Often the organizers of these revolts were women. This was because women were not shackled as the men were. The book also mentions that African women were often raped by their captors. It can be inferred that, because the voyages were so long (two years in many cases), babies were born aboard ship. The subject for another book would be how these women fared during pregnancy, childbirth, and what happened to their babies.

The other resistance was the worldwide abolition movement. The painting of the Zong  murders galvanized the British abolitionist movement. Although laws against slavery had some impact, nothing brought it to a halt like the abolitionist movement in Britain and the Civil War in America. After half a millennium, the transatlantic slave trade became reprehensible, even anathema in Europe, the Americas, and the United States.

The English lead this movement and had naval ships patrolling the high seas to rescue Africans and free them. Various European countries and America made it illegal to transport slaves.( Ironically, America didn't outlaw slavery inside the United States until after the Civil War.)

The British Government created a Court of Mixed Commission to try and to levy fines on all countries that engaged in the transatlantic slave trade. That government resettled captives in British owned colonies and also along the western coast of Africa and in the Americas. Although the intentions were good, there were tragic problems; thousands of Africans were recaptured by slavers who raided these settlements. 

Exact, yet sensitive, the book lists the horrors of going into bondage. Worthy attention is paid to the Middle Passage. "The only food we had during the voyage was corn soaked and boiled. I cannot tell how long we were thus confined... a great many slaves died upon the passage," wrote Mahomah G. Baquaqua who published this account after he escaped from slavery. Many survivors or escapees published their experiences and spoke out against the trade.
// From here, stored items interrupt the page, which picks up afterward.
Calculated properties

According to B3PW91, MgAs2 [Cmce] has a calculated smallest direct gap of 0.825 eV.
Simulation summary

Calculations on p-type carriers in Cs2PdF6 (space group #225) with HSE06 with spin–orbit coupling (remark: The holes are so heavy that they may hop rather than move in bands, which the calculation assumes) yield a highest power factor over relaxation time (300 K) of 3.6 ×10¹⁰ W/(m K² s), a highest power factor over relaxation time (600 K) of 6.6 ×10¹⁰ W/(m K² s) and a highest power factor over relaxation time (900 K) of 7.2 ×10¹⁰ W/(m K² s).
With HSE06 with spin–orbit coupling, we obtain for p-type carriers in C8H8Cl2N4Zn (space group #68) a highest power factor over relaxation time (300 K) of 5.3 ×10¹⁰ W/(m K² s), a highest power factor over relaxation time (600 K) of 7.9 ×10¹⁰ W/(m K² s) and a highest power factor over relaxation time (900 K) of 7.6 ×10¹⁰ W/(m K² s).
With r²SCAN, we obtain for Ti2GeSi (space group #11) a plasma energy of 2.2 eV, a root mean square Fermi speed of 0.36 ×10⁶ m/s, a coupling weighted logarithmic mean phonon energy of 26 meV, a coupling weighted root mean square phonon energy of 30 meV, a lambda times mean square phonon energy of 110 meV² and a phonon energy below which half of lambda lies of 28 meV.
Calculations on BaY2Se4 (space group #62) (calculated at 600 K) with r²SCAN+rVV10 yield a median speed (heat carriers along the best direction) of 1.4 km/s and a median lifetime (heat carriers along the best direction) of 4.2 ps.
Calculations on the 2p3/2 core orbital of silicon in Ti2Ge3Si (space group #20) with HSE yield a binding energy from the Fermi level of 99.10 eV.
Calculations on MgRh2SnO6 (space group #146) (calculated at 300 K) with r²SCAN yield a median free path (heat carriers) of 150 nm, a median speed (heat carriers) of 3.5 km/s and a median lifetime (heat carriers) of 36 ps.
Calculations on GdCu3Fe4O12 (space group #204) with r²SCAN+U yield a mean phonon frequency (Gd) of 105 cm-1, a mean phonon frequency (Cu) of 270 cm-1, a mean phonon frequency (Fe) of 251 cm-1 and a mean phonon frequency (O) of 442 cm-1.
Calculations on potassium triniobate (KNb3O8) (space group #63) (calculated at 600 K) with r²SCAN yield a cubic forces at classical thermal displacements percent of harmonic of 20, a four phonon percent of heat carrying phonons scattering of 18 and a tunnelling percent of conductivity of 34.
With r²SCAN with spin–orbit coupling, we obtain for SmAgPb (space group #186) (remark: The undoped crystal's own electrons and holes change the coefficient by 10 μV/K or more up to 10²⁰ per cm³ at 300 K, up to 10²⁰ at 600 K and up to 10²¹ at 900 K, and the second set's often at heavier doping and lower temperature too. Those values, of which some even have their sign reversed, hang on the overlap, and on giving electrons and holes the same relaxation time. r2SCAN can close a real gap. In the DFT code and without spin-orbit coupling, HSE06 gives these bands no gap) a undoped Seebeck coefficient (a, 300 K) of -15 μV/K, a undoped Seebeck coefficient (a, 600 K) of -23 μV/K, a undoped Seebeck coefficient (a, 900 K) of -25 μV/K, a undoped Seebeck coefficient (c, 300 K) of -37 μV/K, a undoped Seebeck coefficient (c, 600 K) of -61 μV/K and a undoped Seebeck coefficient (c, 900 K) of -65 μV/K.
With r²SCAN, we obtain for ScNi4Sn (space group #216) an electron phonon coupling lambda of 0.38, a three lowest branches share of lambda of 42 %, a superconducting temperature of 0.18 K, a superconducting temperature anisotropic of 0.28 K, a superconducting temperature by McMillan's formula of 0.21 K and a superconducting temperature by Allen and Dynes formula of 0.21 K.
Calculations on TiCr2 (space group #227) (calculated at 300 K) with r²SCAN yield a frequency below which heat is carried (50%) of 157 cm-1 and a frequency below which heat is carried (90%) of 257 cm-1.
With r²SCAN, we obtain for potassium hexafluorohafnate (K2HfF6) (space group #15) a rms displacement at 298 K (K, a) of 0.129 Å, a rms displacement at 298 K (K, b) of 0.127 Å, a rms displacement at 298 K (K, c) of 0.122 Å, a rms displacement at 298 K (Hf, a) of 0.080 Å, a rms displacement at 298 K (Hf, b) of 0.093 Å and a rms displacement at 298 K (Hf, c) of 0.076 Å.
With r²SCAN+U, we obtain for ScGa2MoO6 (space group C2/c) (at 300 K) a frequency below which heat is carried (50%) of 68 cm-1 and a frequency below which heat is carried (90%) of 164 cm-1.
Calculations on Na2Cu3Ge4O12 (space group #2) (calculated at 600 K) with r²SCAN yield a lattice thermal conductivity (a) of 2.1 W/(m K), a lattice thermal conductivity (b) of 1.4 W/(m K) and a lattice thermal conductivity (c) of 1.9 W/(m K).
With GGA-PBEsol, we obtain for Mn3CrSe8 (space group #166) a current weighted mean free path at 300 K of 3.7 nm and a currents spin polarisation towards the majority of -23 %.
With r²SCAN, we obtain for K2SrNb6Cl18 (space group R-3) a mean on site force constant (K) of 11 N/m, a mean on site force constant (Sr) of 71 N/m, a mean on site force constant (Nb) of 298 N/m and a mean on site force constant (Cl) of 93 N/m.
With r²SCAN, we obtain for La2SiO4Se (space group #57) (calculated at 600 K) a lattice thermal conductivity (a) of 1.1 W/(m K), a lattice thermal conductivity (b) of 1.5 W/(m K) and a lattice thermal conductivity (c) of 1.3 W/(m K).
With r²SCAN, we obtain for Y(CH3ON)2(HCO2)3 (space group #5) (remark: without LO-TO splitting) a top optical phonon of 3550 cm-1.
Calculations on LaCrIrO6 (space group #163) (calculated at 300 K) with r²SCAN+U yield a frequency below which heat is carried in 100 nm grains (50%) of 71 cm-1 and a frequency below which heat is carried in 100 nm grains (90%) of 264 cm-1.
With r²SCAN+rVV10, we obtain for NaPb2AcSe4 (space group I4/mmm) a mean on site force constant (Na) of 26 N/m, a mean on site force constant (Pb) of 46 N/m, a mean on site force constant (Ac) of 111 N/m and a mean on site force constant (Se) of 63 N/m.
With r²SCAN, we obtain for Y3RhO6 (space group #148) (calculated at 300 K) a cubic forces at classical thermal displacements percent of harmonic of 15, a four phonon percent of heat carrying phonons scattering of 2 and a tunnelling percent of conductivity of 4.
Calculations on BaMn(BO3)2 (space group #148) with HSE yield an electronic permittivity of 3.95, a refractive index of 1.99, a birefringence of 0.283, a reflectance below the gap of 0.109 and an electronic polarisability of 13.9 Å³ per formula unit.
With r²SCAN, we obtain for MgGaAlS4 (space group #82) an energy above hull of 8 meV/atom, a cohesive energy of 4.09 eV/atom and a density of 2.67 g/cm³.
Calculations on SmMnO3 (space group Pnma) (at 600 K) with r²SCAN+U yield a lattice thermal conductivity within one 100 nm grain (a) of 2.3 W/(m K), a lattice thermal conductivity within one 100 nm grain (b) of 3.4 W/(m K) and a lattice thermal conductivity within one 100 nm grain (c) of 2.6 W/(m K).
Calculations on Cu2MgSiSe3S (space group #8) with r²SCAN with spin–orbit coupling yield a undoped conductivity over relaxation time (900 K) of 0.00096 ×10¹⁸ per Ω m s.
With r²SCAN+rVV10, we obtain for Ba2CaAl2As4 (space group #12) an energy of formation of -1.17 eV/atom.
With r²SCAN+U and HSE06, we obtain for CoAlW2O8 (space group P-1) a strongest infrared line of 694 cm-1, a strongest infrared line's intensity of 1753 km/mol, a total infrared intensity of 13399 km/mol and a highest polar longitudinal frequency of 900 cm-1.
Calculations on Rb2Tl2PdO6 (space group C2/m) with r²SCAN (remark: without LO-TO splitting) yield a top optical phonon of 519 cm-1.
With r²SCAN, we obtain for thortveitite-type magnesium pyrophosphate (remark: without LO-TO splitting) a top optical phonon of 1142 cm-1.
With r²SCAN, we obtain for w-boron nitride (space group #186) a largest longitudinal e of 1.21 C/m², a largest longitudinal d of 1.2 pC/N, a largest shear d of 1.5 pC/N, a size of hydrostatic d of 0.2 pC/N, a largest longitudinal g of 18.1 mV m/N and a largest thickness coupling k2 of 2.1 %.
With r²SCAN, we obtain for SrSnS3 (space group #63) an isochoric specific heat at 298 K of 0.383 J/(g K).
With r²SCAN, we obtain for HfZr3O8 (space group #1) a largest Pockels coefficient of 8.51 pm/V, a largest n3r of 90.8 pm/V and a largest n3r over the permittivity along the field of 3.49 pm/V.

Eltis and Robinson consider the Middle Passage a way to determine how slavery "restructured the populations of both the society of origin and the society of arrival." History records that entirely new cultures were created in the Americas. Conversely, it can be assumed that entire peoples were lost because of this slave trade. The authors supply ship manifests detailing the deaths and dying of captives during the Middle Passage. They also give an invaluable jewel, the website,  www.slavevoyages.org, which documents 35,000 slave ship voyages.

To say the information compiled here is awe inspiring is to almost do it justice. Listed here are names of victims; where they were kidnapped; how many came from which country; which year; and lesson plans on how to teach on the transatlantic slave trade.

The book also lays the groundwork for reparations. Because of its copious statistics, it's possible to calculate the financial cost of slavery. For example, using the website, a reader can  multiple the "cost" of a slave by the number of slaves sold in a country in a certain amount of time. Cost of slaves from various countries are listed in the maps also.

Theoretically, the transatlantic slave trade ended. However, in its aftermath came share cropping, segregation, and systemic racism. The descendants of the slaves that built the financial support of world powers have never received  any of the profits made by their ancestors. This book will be a real boon to the reparations movement and an aid to quantifying what is owed.